Gold failed to regain the $2,000 level after the Fed’s hawkish shift triggered a rise in the US 10-year real rate. The 10-year inflation breakeven also declined.
The gold price consolidated in the past ten days in a very tight range between $1,800 to the upside and $1,770 to the downside. The $30 range turned out to be just a continuation pattern, part of a bearish trend that started with the most recent Fed meeting.
Since the Fed delivered a hawkish surprise this June, the price of gold tumbled. Equities recovered the lost ground quickly, but not gold. The main explanation for gold’s inability to bounce comes from the rise in the US 10-year real rates. There is an inverse correlation between the two, and thus gold suffers when yields perform.
Real Rates Rally Set to Continue
The rise in the long term real rates is poised to continue through the summer months. A cautious stance on gold’s price may be lucrative given strong US economic activity and a less accommodative Fed.

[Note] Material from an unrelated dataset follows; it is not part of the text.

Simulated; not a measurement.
{"molecule": "MoCp2F2", "what": "How bis(cyclopentadienyl)difluoromolybdenum ionises, takes up an electron and breaks into ions, in the gas", "formula": "C10H10F2Mo", "ligands": {"Cp": "cyclopentadienyl"}, "about": "Each species is calculated as one molecule in vacuum, in its lowest form found. Molecules are chosen to fill series, and some have never been made.", "series": ["The ions of MoF2X2, in the gas", "The ions of MoCp2X2, in the gas", "The ions of MoCpₙF2, in the gas", "The ions of MoCp2Fₙ, in the gas", "Ions by the loss of X from MoF2X2, in the gas", "Ions by the loss of Cp from MoCp2X2, in the gas", "Ions by the loss of Cp from MoCp2Fₙ, in the gas", "Ions by the loss of F from MoF2X2, in the gas", "Ions by the loss of X from MoCp2X2, in the gas", "Ions by the loss of F from MoCpₙF2, in the gas"], "method": {"program": "PySCF 2.15.1, with density fitting. Our own code converges most of its orbitals, by direct minimisation, moves the atoms, and does some of its sums in a faster order.", "structures": "Relaxed in ωB97X-D3(BJ) and def2-TZVP (def2-SVP on C and H past 12 atoms), with core potentials beyond Kr, and with diffuse s and p functions for an anion. Differences of its forces gave the harmonic vibrations.", "search": "A neutral's shapes, conformers and spins were searched with the learned potential OrbMol-v2, and then with DFT. Each ion was relaxed in its likely spins, first in def2-SVP, from the neutral's structure, from forms that the potential proposed and, with up to 8 atoms, from stretched and bent ones. It's the lowest form that any start reached, even if its bonds changed. Other isomers weren't searched for, and may lie lower.", "energies": "Differences of single points on those structures, with all electrons and scalar relativity (X2C), in x2c-TZVPPall with diffuse s, p and d functions (on H, x2c-TZVPall with a diffuse s). Each electronic state is the lowest found in ωB97X-D3(BJ), and the other methods start from it. Open shells are unrestricted, and so is a singlet where that was found to lower it. The main method is ωB97M-V, whose VV10 term is added after convergence, and B2GP-PLYP is a double hybrid. Each species has the spin that is lowest in ωB97M-V, unless all three other functionals put another lower. PBE0, and r²SCAN more so, tend to spread a hole or an extra electron too widely, which makes such ions too stable. An anion counts only if it holds its electron, in ωB97M-V and at its own structure, since the energy of one that doesn't depends on the basis.", "shared_terms": "Every method's value includes the same spin–orbit shift, from two-component X2C with Boettger's screening, in a split-valence basis, with 30% exact and 70% non-collinear Slater exchange, whose spin part is scaled where a transition metal's spin would otherwise change. In tests that scaling itself lowered a state by up to 0.14 eV (2% of an ionisation energy), and which states had it isn't recorded. The shift can also miss much of a degenerate level's lowering, which matters most in small radicals of heavy metals. Adiabatic values and thresholds are for 0 K, with the same unscaled zero-point energies. Vertical ones have none. An affinity is positive where the anion lies below the neutral.", "neutrals_whose_search_was_refined_in_PBE0-D3(BJ)_in_dft": ["Cp"]}, "checks_against_measurements": ["On 24 measured vertical ionisation energies of transition metals' compounds (d⁰ and d¹⁰ halides and oxides, metallocenes and two carbonyls), ωB97M-V is off by a mean of 0.22 eV (2.3%), which passes the limit of 5% that was set beforehand, as do its trends. It had no case like this one, so this counts as unchecked.", "On 23 measured adiabatic ionisation energies of transition metals' compounds (small oxides, carbonyls, Cp compounds and three monofluorides), ωB97M-V is off by a mean of 0.22 eV (2.9%), which passes the limit of 5% that was set beforehand, as do its trends. It had no case like this one, so this counts as unchecked.", "On 35 measured adiabatic electron affinities of transition metals' compounds (mostly oxides and carbonyls, with only two halides), ωB97M-V is off by a mean of 0.21 eV (9.9%), which passes the limit of 12% that was set beforehand, as do its trends. That is provisional, since 1 more, among the largest, hadn't ended. Its mean signed error is -5.6%, and its largest is 0.82 eV. Its differences between related molecules are 34% off, and 68 of the 69 that are clearly not zero have the right sign. The other methods' mean errors are PBE0-D3(BJ) 9.5% on 35, r²SCAN-D4 10.9% on 35, B2GP-PLYP-D3(BJ) 18.6% on 35, CCSD(T) 4.9% on 30.", "On 14 measured vertical detachment energies (two thirds of them of metal halides' closed-shell anions), ωB97M-V is off by a mean of 0.13 eV (2.7%), but that is too few to judge. It gave no value for 1 more. Its mean signed error is -2.0%, and its largest is 0.22 eV. Its differences between related molecules are 17% off, and 5 of the 5 that are clearly not zero have the right sign. The other methods' mean errors are PBE0-D3(BJ) 11.1% on 14, r²SCAN-D4 15.0% on 14, B2GP-PLYP-D3(BJ) 5.4% on 14, CCSD(T) 1.2% on 14.", "On 16 measured thresholds of dissociative ionisation (of halomethanes, three hydrides and three carbonyls), ωB97M-V is off by a mean of 0.25 eV (2.1%), which passes the limit of 3% that was set beforehand, as do its trends. It had no case like this one, so this counts as unchecked.", "Vertical affinities and the other thresholds have no check of their own."], "check_of_the_search": "120 of these molecules, of up to 25 atoms, were drawn at random and calculated again from other starts, with twice the search. Of 63 main-group ones, 59 kept their ionisation energies and adiabatic affinity within 0.05 eV (about 0.5% of an ionisation energy), and in 1 a value changed by over 0.2 eV or only one search found the ion. Of 57 with a transition metal, 54 kept their ionisation energies and adiabatic affinity within 0.05 eV (about 0.5% of an ionisation energy), and in none a value changed by over 0.2 eV or only one search found the ion.", "check_in_a_second_code": "Psi4 1.11 repeated ωB97M-V's single points for 56 small molecules drawn at random, from its own first guess and with no search for the electronic state. Of 99 adiabatic ionisation energies and affinities, 88 agree within 0.02 eV (about 0.2% of an ionisation energy, or 1% of an affinity), and 9 differ by over 0.1 eV. In 8 of those Psi4's total energies are the higher, as they would be if it stopped in a higher state. The median difference is 0.3 meV. ", "doubts": ["Some of these results are doubtful; see the notes after them."], "ionisation": {"vertical_ionisation_energy": {"eV": {"ωB97M-V": 6.71, "PBE0-D3(BJ)": 6.58, "r²SCAN-D4": 6.5, "B2GP-PLYP-D3(BJ)": 6.6}, "agreement": "They agree on its sign, and span 0.21 eV (3% of ωB97M-V's).", "of_which_eV": {"spin–orbit": 0.0}}, "adiabatic_ionisation_energy": {"eV": {"ωB97M-V": 6.38, "PBE0-D3(BJ)": 6.25, "r²SCAN-D4": 6.17, "B2GP-PLYP-D3(BJ)": 6.29}, "agreement": "They agree on its sign, and span 0.21 eV (3% of ωB97M-V's).", "of_which_eV": {"zero-point": 0.02, "spin–orbit": 0.0}}, "the_ion's_relaxation_from_the_neutral's_structure_in_ωB97M-V_eV": -0.35, "the_orbital_that_is_emptied_in_ωB97M-V": {"percent_on": {"Mo 4d": 68, "C 2p": 16, "F 2p": 12}, "rms_radius_Å": 1.6, "without_that_electron_it_is_a": "doublet"}}, "attachment": {"adiabatic_electron_affinity": {"the_ion_is": "rearranged", "eV": {"ωB97M-V": 1.14, "PBE0-D3(BJ)": 1.14, "r²SCAN-D4": 1.1, "B2GP-PLYP-D3(BJ)": 0.79}, "agreement": "They agree on its sign, and span 0.35 eV (31% of ωB97M-V's).", "of_which_eV": {"zero-point": 0.18, "spin–orbit": 0.0}}, "anion's_vertical_detachment_energy": {"the_ion_is": "rearranged", "eV": {"ωB97M-V": 2.7, "PBE0-D3(BJ)": 2.55, "r²SCAN-D4": 2.35, "B2GP-PLYP-D3(BJ)": 2.5}, "agreement": "They agree on its sign, and span 0.35 eV (13% of ωB97M-V's).", "of_which_eV": {"spin–orbit": -0.02}}, "the_extra_electron's_orbital_in_the_relaxed_anion_in_ωB97M-V": {"percent_on": {"Mo 4d": 63, "C 2p": 22, "F 2p": 12}, "rms_radius_Å": 1.8, "without_that_electron_it_is_a": "triplet"}, "notes": ["At the neutral's structure, MoCp2F2⁻ isn't bound in these calculations, so no vertical affinity is given.", "MoCp2F2⁻ has 2 stretched or broken Mo–C bonds (3.79, 3.80 Å).", "A spectrum is unlikely to show the adiabatic value, since that form is so unlike the neutral, and a barrier may lie between them.", "In the search's def2-SVP, the lowest form with the neutral's bonds is a doublet 0.2 eV higher, which may not be a minimum."]}, "breaking": {"a_threshold_is": "The least energy that an electron has to bring, for two parts at rest in their lowest forms. An ion can appear later than that, since no barrier or rate of breaking is calculated, and attachment happens only at the molecule's resonances, which aren't calculated either. A negative threshold means that the step gives out energy. To break a bond into neutrals or an ion pair, an 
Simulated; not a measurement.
{"formula": "AgF2", "space_group": "Cmce", "property": "magnetic ordering temperature, exchange couplings and magnons", "method": {"name": "r²SCAN+rVV10 fit to collinear orders' energies, with a classical Monte Carlo", "program": "The DFT code and UppASD 6.0.2", "known_error": "Our tests had too few crystals with such spins to give its error."}, "notes": ["These values belong to the calculated collinear order, which may well not be the real one, and another order would have others.", "The couplings are from the energies of collinear orders, with the relaxed crystal held. 22 runs were made, in cells of up to 24 atoms. The k-meshes have 54 to 120 points.", "The magnons are from linear spin-wave theory without anisotropy.", "The Curie–Weiss temperature is much rougher than an ordering temperature, and can have the wrong sign where couplings compete.", "A coupling's neighbours are the number of such pairs that an atom of its first site has, on average.", "With the same couplings, quantum spins S would have mean-field and Curie–Weiss temperatures (S + 1)/S times as large as these classical ones.", "The remaining notes are on the crystal's structure and ground state.", "Without a U, the gap in r²SCAN+rVV10 of a compound with moments on an open d shell can be several times too narrow.", "r²SCAN+rVV10 can choose the wrong magnetic order, or give one to a crystal that really has none."], "values": {"neel_temperature_K": 132, "mean_field_temperature_K": 258, "curie_weiss_temperature_K": -284, "model_keeps_the_order": true, "magnon_bandwidth_meV": 195, "fastest_magnon_speed_km_per_s": 66, "slowest_magnon_speed_km_per_s": 12, "mean_spins_with_what_they_induce_μB": {"Ag": 0.8}, "chief_couplings": [{"pair": "Ag–Ag", "distance_Å": 3.81, "neighbours": 4, "spins": "opposed", "J_meV": -17.8}, {"pair": "Ag–Ag", "distance_Å": 3.81, "neighbours": 4, "spins": "opposed", "J_meV": 0.36}, {"pair": "Ag–Ag", "distance_Å": 3.98, "neighbours": 4, "spins": "parallel", "J_meV": 0.7}, {"pair": "Ag–Ag", "distance_Å": 5.63, "neighbours": 2, "spins": "parallel", "J_meV": 0.47}, {"pair": "Ag–Ag", "distance_Å": 6.5, "neighbours": 4, "spins": "parallel", "J_meV": 0.11}, {"pair": "Ag–Ag", "distance_Å": 6.79, "neighbours": 8, "spins": "opposed", "J_meV": -0.06}, {"pair": "Ag–Ag", "distance_Å": 7.62, "neighbours": 4, "spins": "parallel", "J_meV": -1.7}, {"pair": "Ag–Ag", "distance_Å": 7.62, "neighbours": 2, "spins": "parallel", "J_meV": -0.26}]}, "measured": ["Measured on AgF2 (orthorhombic, Pbca): Néel temperature 163 K.", "Measured on AgF2 (phase not stated): Néel temperature -110 °C (predominantly antiferromagnetic below this)."], "structure": {"cell": {"a": 5.626, "b": 5.624, "c": 5.147}, "sites": [["Ag", "4a", 0, 0, 0], ["F", "8e", 0.25, 0.1529, 0.25]], "relaxed_in": "r²SCAN+rVV10", "starting_structure": "a calculated one from the Alexandria database"}, "ground_state": {"method": "r²SCAN+rVV10", "program": "dft", "energy_above_hull_meV_per_atom": 0, "magnetic_order": "antiferromagnetic"}, "notes_on_the_results": {"notes": ["They are fitted to E = −Σ J e·e over pairs of unit vectors, so a positive J favours parallel spins. There are 11 couplings, out to 7.6 Å, which take in those of longer bonds. Of the couplings, 3 are too small to tell from none, and taken as none. The fit has no separate term for 2 bonds within that reach, the shortest at 6.50 Å, so their couplings are either missing or taken in by others. The fit misses the energies by 0.24 meV per spin, where those energies span 75 meV per spin. Divalent silver is like divalent copper, for which KCuF₃ came out over four times too warm, and it has hardly been tested here.", "All of one atom's couplings add up to: Ag +66.8 meV. In such a sum each counts as positive where it favours this order. In the model, parallel spins lie 70 meV per spin above this order, with the structure held.", "In the model this order is stable against every small turn, so no spiral, canting or other order lies lower.", "The remaining notes are on the crystal's structure and ground state.", "The crystal's relaxation began in space group Pbcn with 12 atoms in the primitive cell, and ended within 0.03 Å of the higher symmetry of space group Cmce."]}, "run_times": {"this_property": ["r²SCAN+rVV10 single point, 19 runs (spin-polarised): from 7 s (12 atoms, 120 k-points) to 13 s (24 atoms, 54 k-points) on 16 vCPUs (AMD EPYC), summing to 2.8 min.", "r²SCAN+rVV10 single point, 3 runs (12 atoms, 120 k-points, spin-polarised): 14 to 26 s each on 4 vCPUs (AMD EPYC), summing to 60 s.", "UppASD, classical Heisenberg Monte Carlo temperature scan with the model's ground state and spin waves (4 spins and 64 couplings per cell, supercells of some thousands of spins): 34 s on 16 vCPUs (AMD EPYC).", "Together these used 58 vCPU-minutes."]}}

In 2020, the global gold mine production decreased for the second year in a row, after nine years of constant growth. The decline in production may justify part of the bullish move in 2020 when the price of gold reached a new all-time high.
Yet, the recent bearish trend looks far from over. The market participants should not be surprised to hear the Fed signaling the tapering of its quantitative easing programme at the Jackson Hole Symposium in August.
If that is the case, real rates should benefit, weighing on the gold price via lower investment demand. It is not unusual for the Fed to first turn slightly hawkish, as it did at its June meeting, and then to act by literally signaling the first tightening after a crisis.
As such, it is only normal for investors’ expectations of further hawkishness to rise ahead of the Jackson Hole Symposium. After all, the Fed used the symposium in 2020 to announce its shift to AIT – Average Inflation Targeting. If it uses this year’s opportunity to signal the tapering of its asset purchases, gold is a collateral victim.